I work in the Office of Environment and Heritage as the Regional Manager in the heritage division, which covers not just aboriginal heritage but all aspects of heritage. Currently I’m working on an initiative called Heritage Near Me which is working with local communities and government to manage heritage at the local level.
Why did you take up the Bachelor of Business Administration?
I’ve been a senior manager for a while but haven’t moved to the executive level so I had been looking at MBAs and other opportunities. I thought the BBA looked like a great opportunity to start on that path but also to network and meet other Indigenous people from around Australia.
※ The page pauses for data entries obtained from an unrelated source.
Relaxed structures: Ag2SnTe3

In Ag2SnTe3, every Ag atom was replaced by Na, Cu or Au. Each began in the structure of Ag2SnTe3, and the atoms and the lattice relaxed within its symmetry.

Ag2SnTe3 (Cmc21), relaxed in PBEsol (VASP):
{"group": "Cmc2_1", "cell": {"a": 13.488, "b": 7.77, "c": 7.421}, "sites": [["Ag", "8b", 0.1664, 0.1641, 0.9993], ["Sn", "4a", 0, 0.328, 0.5213], ["Te", "4a", 0, 0.3233, 0.1342], ["Te", "8b", 0.1707, 0.1656, 0.6309]]}

Na2SnTe3 (Cmc21), relaxed in PBEsol (VASP):
{"group": "Cmc2_1", "cell": {"a": 15.404, "b": 9.028, "c": 6.617}, "sites": [["Na", "8b", 0.1658, 0.1533, 0.9227], ["Sn", "4a", 0, 0.3311, 0.4954], ["Te", "4a", 0, 0.3647, 0.9169], ["Te", "8b", 0.1521, 0.1929, 0.4132]]}

Cu2SnTe3 (Cmc21), relaxed in PBEsol (VASP):
{"group": "Cmc2_1", "cell": {"a": 12.853, "b": 7.39, "c": 7.085}, "sites": [["Cu", "8b", 0.1706, 0.1624, 0.0015], ["Sn", "4a", 0, 0.3223, 0.5166], ["Te", "4a", 0, 0.3015, 0.1109], ["Te", "8b", 0.1812, 0.1538, 0.6426]]}

Au2SnTe3 (Cmc21), relaxed in PBEsol (VASP):
{"group": "Cmc2_1", "cell": {"a": 13.408, "b": 7.742, "c": 7.359}, "sites": [["Au", "8b", 0.1687, 0.1653, 0.0005], ["Sn", "4a", 0, 0.3296, 0.4788], ["Te", "4a", 0, 0.3137, 0.8715], ["Te", "8b", 0.1738, 0.1597, 0.3665]]}

Na2SnTe3 (Cmc21), held on the lattice of Ag2SnTe3, relaxed in r2SCAN (VASP):
{"group": "Cmc2_1", "cell": {"a": 13.639, "b": 7.874, "c": 7.509}, "sites": [["Na", "8b", 0.1898, 0.006, 0.9316], ["Sn", "4a", 0, 0.4015, 0.528], ["Te", "4a", 0, 0.2661, 0.172], ["Te", "8b", 0.1698, 0.2923, 0.6763]]}

Na2SnTe3 (Cmc21), held on the lattice of Ag2SnTe3, relaxed in PBEsol (VASP):
{"group": "Cmc2_1", "cell": {"a": 13.488, "b": 7.771, "c": 7.421}, "sites": [["Na", "8b", 0.1809, 0.0059, 0.936], ["Sn", "4a", 0, 0.406, 0.5196], ["Te", "4a", 0, 0.2571, 0.1647], ["Te", "8b", 0.1705, 0.3001, 0.6798]]}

How are you finding the degree so far?
The first semester was really good, the faculty’s been fantastic, very supportive. It’s challenging obviously with the work-like balance, but I think the challenge is going to be worth it. I think the cohort network, especially for Indigenous students is a fantastic support mechanism. We all know each other very well now, so that’s been great. The way the lecturers have been engaged with the group has been fantastic – they’ve basically become friends of ours, and we’ve really developed a strong bond with them.
How do you find the course work?
The coursework is challenging, but very practical and relevant. Because of my job as a manager already I’m able to bring things I learn back into my workplace. That’s what I like about it – it’s relevant to what I’m doing now and where I want to be in the future.
What is the best thing about the degree so far?
I think the thing that I like the most is that it’s actually like an undergraduate version of an MBA. You learn multiple disciplines and how they interact. I’ve got a goal of moving straight into one of the MBA streams when I complete the undergraduate degree, and I’ve talked to the faculty about that, so that’s my motivation – to walk away after four and a half years with an MBA.
How do you see this degree advancing your career?
I’ve thought about how I might contribute to assisting indigenous businesses to becoming more effective. I think there are some fantastic ideas and opportunities in indigenous communities, but the skills to actually see them through to fruition and put that social benefit into communities is not there at the moment. Obviously I’d like to advance my career, but I’d also like to be able to make that contribution to my community.
What would your advice be for someone who is thinking about doing this degree?
If you’re a person that wants to challenge yourself to do something for your community, but also has the motivation to learn new skills, then do this degree. It’s challenging, but I think the great thing about the Business School is that if you’re prepared to work, you will get this degree because of the support there.